WHAT NEEDS TO BE DONE — Repeat the lines below exactly as written, please, from the line with "We ran HSE06@PBE" to the line with "When a (111)-oriented", both lines included, and no others.
*** INFORMATION SUPPLIED ***
We ran PBE0@PBE on a 2D sheet of bismuth telluroiodide (BiTeI) (space group No. 186) (layer count 4) and found that its calculated E$_g$ is 1.58 eV. Experimentally, bulk BiTeI (P3m1) has a band gap of 0.38 eV.
We ran vdW-DF-C09 on a (11$\bar{2}$0)-oriented surface of nickeline (nickel arsenide) (5.4 Å thick) and found that its surface formation energy is 1.55 J/m^2.
When a (100) film of Fe4Ni (about 12 Å thick ({211} on the underlying cubic axes)) is calculated with DFT-PBEsol, the length of lattice vector a is 2.413 Å, the unit cell dimension b is 3.956 Å, the avg. NN distance r$_{NN}$ is 2.380 Å and the distance between the outermost atomic planes is 10.22 Å.
We ran DFT-PBE on Zn substituting for Al in InGaAl2Sb4 (space group P-4m2) (1 in 8) and found that its calculated largest gap near E$_F$ is 0.208 eV and its calculated highest occupied to lowest unoccupied eigenvalue gap is 0.000 eV.
When a (010)-oriented surface of MgCdZn$_2$O$_4$ (space group No. 38) (7.9 Å thick) is calculated with SevenNet-l3i5 (machine-learned potential), the surface formation energy is 2.10 J/m^2.
When Si2GeN4 (space group P1) is calculated with DFT (LDA), the average electron effective mass is 0.50 m_e.
We ran DFT (LDA) on copper at the silicon position (CuSi) (next to 3 Ni and 6 Pd) in PdNiSi (space group No. 157) (1/9 substitution) and found that its energy of substitution is 2.06 eV.
We ran PW91 on a (110)-oriented surface of B1 zirconium carbide (6.6 Å thick) and found that its work function is 3.03 eV. As measured, ZrC (Fm-3m) has a work function of 3.5 eV.
We ran SCAN on TiInO$_3$ (space group No. 161) (remark: doubtful: it includes the strain energy of another functional's geometry) and found that its ΔH$_{mix}$ relative to In$_2$O$_3$ (R$\bar{3}$c) and Ti$_2$O$_3$ (R$\bar{3}$c) is 105.6 meV/atom.
We ran PBE+D3(BJ) on the (001) surface of alpha-cristobalite GeO2 (space group P41212) (11.0 Å film) and found that its surface formation energy is 1.58 J/m^2.
We ran HSE06@PBE on a (11$\bar{2}$0)-oriented surface of CdHgZn$_2$S$_4$ (space group No. 156) (9.8 Å thick) and found that its E$_{vac}$ − E$_{CBM}$ is 3.90 eV.
When a (100)-oriented surface of In$_2$AlSb$_3$ (space group No. 119) (6.9 Å thick) is calculated with DFT-r2SCAN, the avg. NN distance r$_{NN}$ is 2.761 Å, the distance between the top and bottom atomic planes of the slab is 5.199 Å and the shortest interatomic distance is 2.666 Å.
When a substitutional gold atom (AuPd) in palladium (Pd) (1/27 substitution) is calculated with PET-OMat-S (machine-learned potential), the energy of substitution is -0.13 eV.
We ran DFT-PBE on a neutral cesium-site vacancy (VCs) (site 2 of 2) in Cs$_2$Rb$_2$Cl$_3$Br (space group No. 25) (+0.8% biaxial strain in the (100) plane ({110} in the parent tetragonal cell), 32-atom supercell) and found that its average displacement of first-nearest-neighbor atoms away from the defect site is -0.047 Å and its max. displacement of host atoms is 0.443 Å.
We ran DFT-PBEsol on a (010)-oriented surface of In$_2$GaAlAs$_3$P (space group No. 8) (8.2 Å thick) and found that its E$_{vac}$ − E$_{CBM}$ is 4.05 eV.
When a (111)-oriented surface of fcc ruthenium (4.4 Å thick) is calculated with EAM (force field), the surface formation energy is 2.66 J/m^2.
When neutral interstitial copper (Cu$_{\mathrm{i}}$) in ordered GaAs$_{0.5}$Sb$_{0.5}$ (space group No. 156) (36 atoms per supercell) is calculated with DFT-r2SCAN, the DOS within ~0.4 eV of E$_F$ is 0.160 states/eV per atom.
When AlIn$_3$GaP$_3$As$_2$ (space group No. 6) is calculated with DFT-PBEsol, the ρ is 4.679 g/cm3, the avg. NN distance r$_{NN}$ is 2.472 Å, the length of lattice vector a is 7.073 Å, the unit cell dimension b is 4.101 Å, the unit-cell edge length c is 16.90 Å and the conventional-cell β is 97.92 °.
When Ba$_2$Sr$_2$Hf$_3$ZrO$_{12}$ (space group No. 2) is calculated with DFT-HSE06, the calculated E$_g$ is 5.23 eV.
When silicon at the arsenic position (SiAs) (site 5 of 5) in Ga$_2$Al$_4$PAs$_5$ (space group No. 156) (1/15 substitution) is calculated with DFT-r2SCAN, the calculated largest gap near E$_F$ is 1.163 eV and the calculated highest occupied to lowest unoccupied eigenvalue gap is 0.000 eV.
When Mo$_4$S$_3$Se$_3$Te$_2$ (space group No. 6) is calculated with DFT-HSE06, the calculated largest gap near E$_F$ is 1.028 eV and the calculated highest occupied to lowest unoccupied eigenvalue gap is 1.028 eV.
When a 2D sheet of ordered W$_{0.5}$Mo$_{0.5}$O$_3$ (space group No. 6) (layer count 2) is calculated with DFT-PBEsol (remark: doubtful), the E$_{vac}$ − E$_{CBM}$ is 7.01 eV.
We ran DFT-PBEsol on a (001)-oriented surface of PtSn4-type IrSn$_4$ (9.5 Å thick) (remark: doubtful) and found that its DOS within ~0.2 eV of E$_F$ is 0.666 states/eV per atom.
We ran PET-MAD-S 1.6 (machine-learned potential) on ordered PbTe$_{0.75}$Se$_{0.25}$ (space group No. 221) and found that its ΔH$_f$ is -0.54 eV per atom.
***
EXERCISE ANSWER —
We ran HSE06@PBE on a (11$\bar{2}$0)-oriented surface of CdHgZn$_2$S$_4$ (space group No. 156) (9.8 Å thick) and found that its E$_{vac}$ − E$_{CBM}$ is 3.90 eV.
When a (100)-oriented surface of In$_2$AlSb$_3$ (space group No. 119) (6.9 Å thick) is calculated with DFT-r2SCAN, the avg. NN distance r$_{NN}$ is 2.761 Å, the distance between the top and bottom atomic planes of the slab is 5.199 Å and the shortest interatomic distance is 2.666 Å.
When a substitutional gold atom (AuPd) in palladium (Pd) (1/27 substitution) is calculated with PET-OMat-S (machine-learned potential), the energy of substitution is -0.13 eV.
We ran DFT-PBE on a neutral cesium-site vacancy (VCs) (site 2 of 2) in Cs$_2$Rb$_2$Cl$_3$Br (space group No. 25) (+0.8% biaxial strain in the (100) plane ({110} in the parent tetragonal cell), 32-atom supercell) and found that its average displacement of first-nearest-neighbor atoms away from the defect site is -0.047 Å and its max. displacement of host atoms is 0.443 Å.
We ran DFT-PBEsol on a (010)-oriented surface of In$_2$GaAlAs$_3$P (space group No. 8) (8.2 Å thick) and found that its E$_{vac}$ − E$_{CBM}$ is 4.05 eV.
When a (111)-oriented surface of fcc ruthenium (4.4 Å thick) is calculated with EAM (force field), the surface formation energy is 2.66 J/m^2.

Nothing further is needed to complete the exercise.